I ran into this issue before and after some digging, I don't think there is an easy way to accommodate long IDs in Lucene. So I decided to go with sharding documents into multiple indexes. It turned out to be a good decision in my case because I would have to shard the index anyway for performance reasons. (There are queries that requires collecting and scoring a large portion of the index).
On Mar 21, 2014, at 09:41 AM, Artem Gayardo-Matrosov <ar...@gayardo.com> wrote:
Hi Oli,
Thanks for your reply,
I thought about this, but it feels like making a crude, inefficient
implementation of what's already in lucene -- CompositeReader, isn't it? It
would involve writing my CompositeCompositeReader which would forward the
requests to the underlying CompositeReader...
Is there a better way?
Thanks,
Artem.
On Fri, Mar 21, 2014 at 6:33 PM, Oliver Christ <ochr...@ebsco.com > wrote:
> Can you split your corpus across multiple Lucene instances?
>
> Cheers, Oli
>
> -----Original Message-----
> From: Artem Gayardo-Matrosov [mailto:ar...@gayardo.com]
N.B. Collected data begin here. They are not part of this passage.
Crystal record: TiV3C2N2 (I4/mmm)

This crystal was built from TiNb3C2N2 (I4/mmm; itself made from NbN by substitution) by replacing Nb by V.

Method
r2SCAN: meta-GGA DFT (our DFT code), gave the structure
HSE06: hybrid DFT (our DFT code), at the r2SCAN geometry
PBEsol: plane-wave DFT (our DFT code), relaxed for itself

Computing times, on virtual CPUs of a shared AMD EPYC server
Method | k-points | One run
r2SCAN (our DFT code) | 12×12×12 | 39 s on 1 CPU
r2SCAN (VASP) | 12×12×12 | not given
PBEsol (our DFT code) | 12×12×12 | 41 s on 1 CPU
r2SCAN-L (VASP) | 12×12×12 | not given
r2SCAN+SOC (our DFT code) | 12×12×12 | 2.1 min on 4 CPUs
HSE06 (our DFT code) | 10×10×10 | 37 s on 8 CPUs
HSE12s (our DFT code) | 10×10×10 | 49 s on 8 CPUs
RPA@r2SCAN (VASP) | n/a | not given
One run is the wall time to compute the 8-atom cell from scratch, at fixed geometry with those k-points, plus any analysis of its bands, orbitals and charges, which differs between methods. The RPA's time for a cell covers about twenty starts of its program, on the primitive cell and several k-meshes, which count as one run.

The formation energy's elemental references include diamond-cubic C. HSE06 tends to make a metal's bands too wide and its moments too large, so a GGA is often nearer to measurement. The density of states is a broadened average over interpolated bands, and can be 20% or more from the value at the Fermi level itself.

Properties
Property | Method and value
Formation energy (eV/atom) | r2SCAN gives −1.049, PBEsol gives −1.019
Volume per atom (Å³) | r2SCAN gives 8.98, PBEsol gives 8.80
Bulk modulus (GPa) | PBEsol gives 324
Density of states at E_F (states/eV per atom) | r2SCAN gives 0.60, HSE06 gives 0.47, PBEsol gives 0.59
Shear modulus (GPa) | PBEsol gives 212
Debye temperature from elasticity (K) | PBEsol gives 953

It has no band gap in r2SCAN, and the states at the Fermi level are mainly V d. It has none in HSE06 or HSE12s either. The machine-learned potential PET-MAD-S 1.6 disagrees on the shear modulus, giving 134 GPa.

Stability
At 0 K, PBEsol finds an imaginary vibration in a supercell of 512 atoms, which may only come from too few k-points. The RPA's numerical error is about 5 meV per atom in a crystal with a clear gap and 15 in one without, or at times three times that, so it doesn't resolve smaller differences. In RPA@r2SCAN (VASP), at the r2SCAN geometry, this crystal's formation energy from the elements is −0.915 eV/atom.

Structure
The crystal is tetragonal (I4/mmm). Its primitive cell in POSCAR format:
TiV3C2N2
1.0
-2.0731 2.0731 4.1805
2.0731 -2.0731 4.1805
2.0731 2.0731 -4.1805
C N Ti V
2 2 1 3
Direct
0.7517 0.7517 0
0.2483 0.2483 0
0 0.5 0.5
0.5 0 0.5
0.5 0.5 0
0 0 0
0.25 0.75 0.5
0.75 0.25 0.5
Computed properties of LaZnGa2 (R-3m)

LaZnGa2 was derived from LaAuGa2 (R-3m) by replacing Au by Zn.

Structure relaxed by r2SCAN in our DFT code. Relaxed separately: PBEsol (our DFT code).

Computing times, on virtual CPUs of a shared AMD EPYC server
Method | k-points | One run
r2SCAN (our DFT code) | 10×10×10 | 40 s on 1 CPU
PBEsol (our DFT code) | 10×10×10 | 30 s on 1 CPU
LAK (VASP) | 10×10×10 | not given
HSE06 (our DFT code) | 8×8×8 | 51 s on 4 CPUs
HSE03 (our DFT code) | 8×8×8 | 36 s on 4 CPUs
One run is the wall time to compute the 4-atom cell from scratch, at fixed geometry with those k-points, plus any analysis of its bands, orbitals and charges, which differs between methods.

The plasma energy is the unscreened one, from the bands' slopes on the Fermi surface, which was sampled on a fine grid of its own, and not on the k-mesh. It is not the plasmon's energy, which is shifted by transitions between bands. Among metals that have been measured, Drude fits to optical data mostly come within 10% of such values for simple and noble metals. They are up to about 40% lower for transition metals and their compounds, and lower still for strongly correlated ones. The mean over directions is a root mean square. The resistivity is only the part that phonons cause in a perfect, ordered crystal, by the Boltzmann equation with harmonic phonons and no thermal expansion. In tests, half of 74 compounds measured 1.1 to 2 times r2SCAN's value, or 1.2 to 2.1 times PBEsol's, in part from their defects. A quarter measured more, carbides often several times as much, and a few about a third less than was computed. The mean over directions is the inverse of the mean conductivity, and is near a polycrystal's value.

Method | Formation energy (eV/atom) | Volume per atom (Å³) | Resistivity from phonons at 300 K (mean over directions), in μΩ cm | Drude plasma energy (mean over directions), in eV
r2SCAN | −0.554 | 21.65 | 27.5 | 4.14
PBEsol | −0.497 | 21.00 | 27.4 | 4.09

It has no band gap in r2SCAN, and the states at the Fermi level are mainly La d and Ga p. It has none in HSE06 or HSE03 either.

At 0 K, r2SCAN finds no imaginary vibration in a supercell of 256 atoms.

Trigonal, R-3m (No. 166, hexagonal axes), with a = 4.257 Å, c = 16.554 Å
Ga 6c (0, 0, 0.2148)
La 3a (0, 0, 0)
Zn 3b (0, 0, 1/2)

> Sent: Friday, March 21, 2014 12:29 PM
> To: java-user@lucene.apache.org
> Subject: maxDoc/numDocs int fields
>
> Hi all,
>
> I am using lucene to index a large corpus of text, with every word being a
> separate document (this is something I cannot change), and I am hitting a
> limitation of the CompositeReader only supporting Integer.MAX_VALUE
> documents.
>
> Is there any way to work around this limitation? For the moment I have
> implemented my own DirectoryReader and BaseCompositeReader to at least make
> them support documents from Integer.MIN_VALUE to -1 (for twice more
> documents supported), the problem is that all the APIs are restricted to
> use the int type and after the docID value wraps back to 0, I have no way
> to restore the original docID.
>
> --
> Thanks in advance,
> Artem.
>
--
Artem.